Of course, I agree. I think the common case is for both register and
unregister to be issued on the daemon task. I only optimized the
register so far because it appears significantly more expensive (due
to the request lookup on the tagset and the CAS loop to increment the
refcount). I can test optimizing the unregister as well and see if
it's a net win.

>
> > But I'm not sure it's worth the cost of an additional ubq/io lookup.
> >
> > >
> > > - __ublk_check_and_get_req() is bypassed.
> > >
> > > - buggy application may overflow ->buffers_registered
> >
> > Isn't it already possible in principle for a ublk server to overflow
> > ublk_rq_data's refcount_t by registering the same ublk request with
> > lots of buffers? But sure, if you're concerned about this overflow, I
> > can easily add a check for it.
>
> At least refcount_inc_not_zero() will warn if it happens.
>
> >
> > >
> > > So can you share any data about this optimization on workload with local
> > > registering & remote un-registering io buffer? Also is this usage
> > > really one common case?
> >
> > Sure, I can provide some performance measurements for this
> > optimization. From looking at CPU profiles in the past, the reference
> > counting and request lookup accounted for around 2% of the ublk server
> > CPU time.
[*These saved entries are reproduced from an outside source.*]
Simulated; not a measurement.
{"formula": "FeNi2AuN", "space_group": "P4/mmm", "property": "altermagnetism and spin splitting", "method": {"name": "r²SCAN", "program": "dft", "known_error": "Its classing of a given order agreed with a second analysis for all 137 antiferromagnets in our tests, so it is as sure as the calculated order and structure."}, "notes": ["The values leave out spin–orbit coupling.", "The remaining notes are on the crystal's structure and ground state.", "r²SCAN can give a metal moments that are too large, or that the real one lacks, and can choose the wrong order."], "structure": {"cell": {"a": 3.832, "c": 3.855}, "sites": [["Fe", "1a", 0, 0, 0], ["Ni", "2e", 0, 0.5, 0.5], ["Au", "1c", 0.5, 0.5, 0], ["N", "1b", 0, 0, 0.5]], "relaxed_in": "r²SCAN", "starting_structure": "a calculated one from the Alexandria database"}, "values": {"is_altermagnet": false, "largest_spin_moment_within_a_sphere_μB": 2.74}, "ground_state": {"method": "r²SCAN", "program": "dft", "energy_above_hull_meV_per_atom": 0, "magnetic_order": "antiferromagnetic"}, "notes_on_the_results": {"notes": ["In the calculated order, spins are parallel out to 3.83 Å, and opposed in all of the Fe–Fe pairs at 3.85 Å and in none at 5.42 Å. The real crystal's pattern can be another.", "It isn't an altermagnet, since a translation takes one spin's atoms to the other's, which makes the two spins' bands the same at every k-point. None of the orders that were searched is one."]}}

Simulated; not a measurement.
{"formula": "BaNiRuP2", "space_group": "I-4m2", "property": "optical response and colour of a metal", "method": {"name": "r²SCAN", "program": "dft", "known_error": "In our tests on 21 metals, its reflectance near 633 nm missed the measured one by 4 percentage points in the median, but by 19 to 28 in copper, TiN and AuAl₂, and in an earlier test by 38 in VN."}, "notes": ["The spectrum is that of independent particles, without local fields or spin–orbit coupling. The free electrons' damping isn't calculated, but taken as 0.1 eV. The transitions between bands are smeared by 0.1 eV, and their lifetimes, which would smooth peaks and dips, are left out.", "A reflectance is a flat surface's at normal incidence, and the colour is that of its mirror reflection in daylight. They and ε are means over polarisations. The film is free-standing and has that mean ε, and the sunlight is AM1.5G. The sphere is far smaller than the wavelength, and a value for a range is a mean over photon energy.", "These are the figures of the magnetic order that is given, and can change much with that order. The plasma energy and colour can be far off if the moments are false.", "The lowest plasmon is taken as the first energy at which ε₁ rises through zero with an ε₂ under 2, or under 5 if that zero is sharp. The strongest peak of energy loss can lie far higher. Over 8 eV ε₁ often grazes zero, so the plasmon can be many eV wide, and another zero could have counted. Its energy hasn't been tested against measurement."], "caution": "The crystal's structure or ground state is in some doubt; see the notes after the results.", "structure": {"cell": {"a": 3.872, "c": 12.713}, "sites": [["Ba", "2a", 0, 0, 0], ["Ni", "2c", 0, 0.5, 0.25], ["Ru", "2d", 0, 0.5, 0.75], ["P", "4e", 0, 0, 0.346]], "relaxed_in": "r²SCAN", "starting_structure": "a calculated one from the Alexandria database"}, "values": {"unscreened_plasma_energy_of_free_electrons_eV": 3.95, "least_unscreened_plasma_energy_over_polarisations_eV": 2.87, "polarisation_of_plasmon_and_onset": "across c", "lowest_plasmon_eV": 13.17, "interband_onset_eV": null, "reflectance_percent": {"450 nm": 34, "550 nm": 38, "633 nm": 44, "650 nm": 45}, "permittivity_at_633_nm": {"ε1": 0.23, "ε2": 12}, "interband_ε2": {"0.5 eV": 29, "0.75 eV": 24, "1 eV": 15, "1.25 eV": 16, "1.5 eV": 13, "2 eV": 11, "3 eV": 8.9, "5 eV": 7.1}, "colour_CIELAB": {"L*": 69, "a*": 5, "b*": 5, "C*": 7}, "sunlight_absorbed_by_an_opaque_piece_percent": 52, "daylight_through_a_10_nm_film_percent": 42, "width_of_hyperbolic_range_eV": 0.0, "absorption_of_a_small_sphere_in_water_um2_per_um3": {"400 to 700 nm": 20, "700 to 1350 nm": 9.0}, "mean_interband_ε2_from_800_to_2500_nm": 19}, "ground_state": {"method": "r²SCAN", "program": "dft", "energy_above_hull_meV_per_atom": 37, "magnetic_order": "ferromagnetic", "kind_of_order_is_decided_in_this_method": false}, "notes_on_the_results": {"notes": ["The free electrons' plasma energy is 3.95 eV (4.4 across c and 2.9 along c). The plasmon is given for light polarised across c, where the crystal conducts best. That polarisation's ε₁ first rises through zero at 1.42 eV, but with an ε₂ of 13 that is too damped to count as a plasmon. The lowest zero that is sharp, or has little loss, is the plasmon at 13.17 eV.", "For light polarised across c, the ε₂ of the transitions between bands is already over 1 at 0.3 eV, the lowest energy that is looked at, so no onset is given. A clear window, in which it stays under 1 just above the plasmon, is looked for only where the plasmon lies under 5 eV.", "At 633 nm, by axis, ε is 0.63 + 14i across c and −0.59 + 6.8i along c. Depending on the polarisation, it reflects 47% across c and 38% along c, a contrast of 9 points.", "The absorption of a small sphere of it in water has no strong, clear peak between 0.5 and 5 eV, but rises to 52 μm² per μm³ by 5 eV. The sphere's plasmon needs ε₁ near −3.5 and a small ε₂.", "From 3.32 eV to 4.75 eV, ε₁ is negative for one polarisation and positive for another, and that is the widest of several such stretches. But to count as hyperbolic it has to be larger in size than ε₂ in both, and no such range is 0.05 eV wide. Within that stretch it comes nearest at 4.44 eV, where ε is −1.1 + 6.5i across c and 8.7 + 7.2i along c.", "The remaining notes are on the crystal's structure and ground state.", "The magnetic order is undecided, since the lowest states are too close to rank with confidence. DFT often gives a metal weak moments that the real one lacks, so this one's may not be real."]}, "run_times": {"this_property": ["r²SCAN single point with independent-particle optics (5 atoms, 972 k-points, 486-point k-mesh for the optics, 73 bands, k·p interpolation between the k-points, spin-polarised): 1.8 min on 4 vCPUs (AMD EPYC)."]}}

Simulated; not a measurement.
{"property": "migration barrier, by several methods", "host": "Ga2O3", "host_structure": "β-phase", "defect": "interstitial Be", "charge": 2, "unpaired_electrons": 0, "definition": "The highest point of the lowest path that was found on which the guest can travel without end in at least one direction, counted from the defect's lowest form (a form is a relaxed local minimum), at a fixed charge and spin. As for diffusion in equilibrium, the path needn't pass through that form, though a guest that starts there has to get out of it first. The guest may take a host atom's site while that atom stays beside it (within 3.3 Å for the lowest form, unless the path has a lower one, and about 4.5 Å on the way, or 0.3 Å more in the larger cell). It leaves out the energy to form the defect, and any trapping at others. That path is r²SCAN's, for travel along [0 1 0]. Only this charge was tried. It needn't be the stable one at a given Fermi level.", "in_every_method": "The structures are r²SCAN's, in fixed supercells on the host's r²SCAN lattice, and the other methods' values are at those. A method shares the doubts of those that it builds on. There is no zero-point, thermal or spin–orbit term, and the two functionals have no added dispersion term. The values are for supercells with no spin polarisation, and a state with opposite moments on two parts of the defect can be lower. A charged cell has a uniform background, and no correction, which would nearly cancel in a barrier.", "check_against_measurements": "The only measured barriers of interstitials in oxides were of H, Li and He in TiO₂, SnO₂ and In₂O₃. The methods agreed far better with each other than with those. The search can miss a lower form or path, which no later method would mend, and a measured barrier can include trapping or be along a harder direction.", "methods": [{"method": "r²SCAN", "program": "dft", "how": "Plane-wave PAW DFT, on the host's r²SCAN lattice, with the supercell fixed and all atoms free. Forms were relaxed from many starts and joined by climbing-image elastic bands, in r²SCAN at 420 eV, in 90 sites with one mean-value k-point. The search then went on from its low forms and hops in 240 sites with one mean-value k-point. In all it took 156 relaxations and 118 bands in r²SCAN. r²SCAN's barrier is from single points on the deciding structures, at 520 eV with 2×2×2 k-points. Those runs were made earlier, and aren't among the times below.", "known_error": "It missed 5 measured barriers in oxides by 0.42 eV on average (at worst 1.16 too low).", "barrier_eV": 0.85}, {"method": "HSE06", "program": "dft", "how": "r²SCAN's value, plus the change from r²SCAN to HSE06 in self-consistent single points, in 90 sites at 520 eV with one mean-value k-point.", "known_error": "It missed 5 measured barriers in oxides by 0.44 eV on average (at worst 1.17 too low).", "barrier_eV": 0.85}, {"method": "RPA+ on r²SCAN's orbitals", "program": "dft", "how": "r²SCAN's value, plus the change from r²SCAN to exact exchange with random-phase correlation and a local short-range correction, evaluated once on r²SCAN's orbitals. That is for the whole cell of 90 sites at 500 eV, without the cores' correlation, at the one k-point (½, ½, 0).", "known_error": "It missed 5 measured barriers in oxides by 0.47 eV on average (at worst 1.16 too low). Another k-point moved its change by up to 0.24 eV in a test with a small gap, and by 0.03 or less in four others.", "barrier_eV": 0.85, "each_run_with_its_scf": ["25.4 minutes on 32 vCPUs, with 24 GiB", "23.1 minutes on 32 vCPUs, with 24 GiB"]}, {"method": "RPA+ on HSE06's orbitals", "program": "dft", "how": "HSE06's value, plus the change from HSE06 to exact exchange with random-phase correlation and a local short-range correction, evaluated once on HSE06's orbitals. That is for the whole cell of 90 sites at 500 eV, without the cores' correlation, at the one k-point (½, ½, 0).", "known_error": "It missed 5 measured barriers in oxides by 0.47 eV on average (at worst 1.16 too low). Other k-points moved its change by up to 0.05 eV in five hops in Si and Ge.", "barrier_eV": 0.85, "each_run_with_its_scf": ["28.7 minutes on 32 vCPUs, with 34 GiB", "27.0 minutes on 32 vCPUs, with 34 GiB"]}, {"method": "CCSD(T) embedded in RPA+", "program": "dft", "how": "The value in RPA+ on HSE06's orbitals, plus the change when coupled cluster with singles, doubles and perturbative triples replaces it for 40 electrons on and around 1 Be and 5 O, in the same cell and at the same k-point. It keeps about 8 to 11 virtual natural orbitals for each occupied one, with an MP2 correction for more. The rest of the crystal stays in RPA+.", "known_error": "It missed 5 measured barriers in oxides by 0.46 eV on average (at worst 1.13 too low). A larger region or more virtual orbitals moved it by up to 0.03 eV in five simple closed-shell hops.", "barrier_eV": 0.85, "each_run_with_its_scf_and_rpa": ["50.1 minutes on 32 vCPUs, with 34 GiB", "54.3 minutes on 32 vCPUs, with 34 GiB"]}], "warnings_in_those_runs": {"correlation_precision": "With these settings, the correlated method runs partly below double precision."}, "structures": {"about": "r²SCAN's places in the smaller cell, in Å, of the atoms near the change, at the minimum and then at the saddle, where like atoms are paired by nearness. The saddle needn't lie beside the minimum, so the arrows needn't show a single hop, and an atom's periodic image may be nearer to the guest than the place that is shown. A star marks CCSD(T)'s region.", "unit_cell_ang": [[12.255, 0.0, 0.0], [0.0, 3.039, 0.0], [-1.386, 0.0, 5.64]], "supercell_ang": [[0.0, -9.117, 0.0], [7.513, -4.558, -5.64], [10.869, 0.0, 5.64]], "atoms": ["Be* 0.00 0.00 0.00 → -0.01 -0.41 -0.95", "O* 1.28 0.00 -0.97 → 1.46 0.00 -1.01", "O* -0.98 -1.32 0.02 → -0.95 -1.40 -0.08", "O* -0.99 1.32 0.02 → -0.87 1.25 -0.13", "O* -0.17 -1.49 -3.00 → -0.18 -1.10 -2.56", "O* 0.54 0.00 1.68 → 0.53 -0.01 1.94", "Ga -1.73 0.00 1.46 → -1.43 0.01 1.29", "Ga -1.56 -1.51 -1.77 → -1.84 -1.55 -1.78", "Ga 2.20 0.00 0.74 → 1.99 0.02 0.80", "Ga 1.71 -1.53 -2.33 → 1.83 -1.55 -2.38", "Ga -1.56 1.51 -1.77 → -1.59 1.54 -1.80", "O -0.17 1.49 -3.00 → -0.15 1.57 -3.00", "O -2.54 0.00 -2.03 → -2.64 0.05 -2.03", "O 1.36 -3.03 -1.16 → 1.42 -3.01 -1.18", "Ga 1.71 1.54 -2.33 → 1.77 1.57 -2.35"]}, "run_times": ["r²SCAN single point, in the DFT code, 2 runs (91 atoms): 9 to 10 s each on 16 vCPUs (AMD EPYC).", "HSE06 single point, in the DFT code, 2 runs (91 atoms): 43 to 49 s each on 16 vCPUs (AMD EPYC).", "RPA+ single point on r²SCAN's orbitals, in the DFT code, 2 runs (91 atoms): 1,387 to 1,524 s each on 32 vCPUs (AMD EPYC).", "RPA+ single point on HSE06's orbitals, in the DFT code, 2 runs (91 atoms): 1,620 to 1,721 s each on 32 vCPUs (AMD EPYC).", "CCSD(T) within RPA+ single point on HSE06's orbitals, in the DFT code, 2 runs (91 atoms): 3,007 to 3,260 s each on 32 vCPUs (AMD EPYC)."]}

To be clear, in our use case, both the register and
> > unregister happen on the daemon task. I just haven't bothered
> > optimizing the reference-counting for the unregister yet because it
> > doesn't appear nearly as expensive.
>
> If you are talking about per-io-task, I guess it may not make a difference
> from user viewpoint from both iops and cpu utilization since the counter is
> basically per-task variable, and atomic cost shouldn't mean something for us.

Atomic RMW operations are more expensive than non-atomic ones even
when the cache line isn't contended (at least in my experience on
x86). The effect is greater in systems with large numbers of CPUs (and
especially with multiple NUMA nodes). Let me collect some precise
performance numbers, but I recall it being a significant hotspot.

Best,
Caleb